Position Statement

Jim Smith
U Wisconsin

1 Introduction

We are at a crucial point in the development of techniques for high performance processing. Most of the methods now being used were originally proposed many years ago. Impressive gains have been made since the late 1970s. Many technologists and authors have published graphs showing remarkable rates of improvement in microprocessor performance over the years -- rates of improvement that are about two times as great as traditional mainframes and supercomputers. These charts typically begin with the Intel 8080, a highly serial processor with no caches and a non-overlapped interface to external memory. However, as is seldom pointed out, many of the gains in microprocessor performance since the 8080 have come from adopting innovations that were proposed for, and used in, large systems many years before. In fact, 30-40 years of hardware innovations have been compressed into 15-20 years of microprocessor development. From this perspective, steep performance improvement curves of microprocessors are much less impressive than they first appear.

→ What you have to do
According to the position statement on high performance processing, which microprocessor do the charts of performance improvement typically begin with?

→ Extracted data
Simulation summary

Task: estimate the DD-RSH-CAM with spin-orbit coupling result for cubic aluminium antimonide.
Answer: calculated excess of the least direct gap over the band gap by DD-RSH-CAM 0.63 eV

Q: What does DD-RSH-CAM with spin-orbit coupling give for RbSbSe2 (P-1)?
A: The calculated excess of the least direct gap over the band gap by DD-RSH-CAM is 0.10 eV.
ScGaO3 (Pm-3m) by MACE-MPA-0+D3(BJ) (machine-learned potential) => aggregate compressional wave velocity V$_{P}$ 7.631 km s⁻¹, polycrystalline shear wave velocity 3.766 km s⁻¹, Debye temperature from elastic constants 572.4 K
monoclinic Co$_{2}$GePd$_{2}$Si$_{3}$ (#6) by PBE => DOS near E$_{F}$ (about ±0.2 eV) 0.292 states/eV per atom
tetragonal Al$_{2}$BiLaO$_{6}$ (#132) by PBE (remark: doubtful: it includes the strain energy of another functional's geometry) => energy difference ΔE with respect to the I$\bar{4}$2m ordered configuration 2.290 meV atom⁻¹
orthorhombic diphosphorus pentaselenide (#43) by BLYP => calculated minimum direct band gap 0.535 eV
rock-salt ZrN (Fm-3m) by RPBE (remark: without LO-TO splitting) => highest optical phonon frequency at Γ 466 cm-1
LaCrTeO₆ (P3̄1c) by r2SCAN => formation energy per atom -2.40 eV per atom
hexagonal GdRu$_{3}$Si$_{2}$ (#191) by MACE-MPA-0 (machine-learned potential) => softest optical mode frequency at q = 0 (negative if unstable) 56.33 cm-1
rhombohedral BaCaCl$_{2}$F$_{2}$ (#160) by SevenNet-l3i5 (machine-learned potential) => formation energy per atom -3.12 eV per atom
tetragonal AlGeZn (#99), at the lattice parameters of ZnLiAl by revTPSS (remark: doubtful) => DOS near E$_{F}$ (about ±0.2 eV) 0.377 states/eV per atom, mean Fermi speed 10.57 10⁵ m/s
TiVO4 (I-4m2), started as Imm2 by PBEsol => volumetric mass density 4.122 g cm⁻³, mean nearest-neighbor separation 1.909 Å, cell length a 3.743 Å, c 9.361 Å, shortest V nearest-neighbor distance 1.901 Å
orthorhombic KO$_{6}$Sn$_{2}$Ti (#38) by SevenNet-0 (machine-learned potential) => mean atomic volume 19.8 Å3/atom
LaGaB2O6 (R3) by PBE => C$_{33}$ 114.5 GPa, C$_{44}$ 19.46 GPa, Poisson's ratio ν$_{H}$ in the Hill approximation 0.344, aggregate compressional wave velocity V$_{P}$ 5.735 km s⁻¹, polycrystalline shear wave velocity 2.800 km s⁻¹, Debye temperature from elastic constants 408.6 K
MoNbCN (R3m), at 3 GPa by PBE => volume change -1.054 %
thortveitite-type dimanganese diphosphate (#12) by AM05 => magnetic moment per atom 0.91 Bohr magnetons per atom
CrF3 (R-3c), +1.2% biaxial strain in the (0001) plane by PBEsol+U => magnetic moment per atom 0.75 Bohr magnetons per atom
hexagonal silicon(IV) oxide (#180) by SevenNet-0 (machine-learned potential) => Debye temperature from elastic constants 522.8 K; vs measured: SiO2 (low quartz, P3121): Debye temperature 574 K (from elastic constants, from averaged shear and compressional velocities)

→ Completed task
The Intel 8080.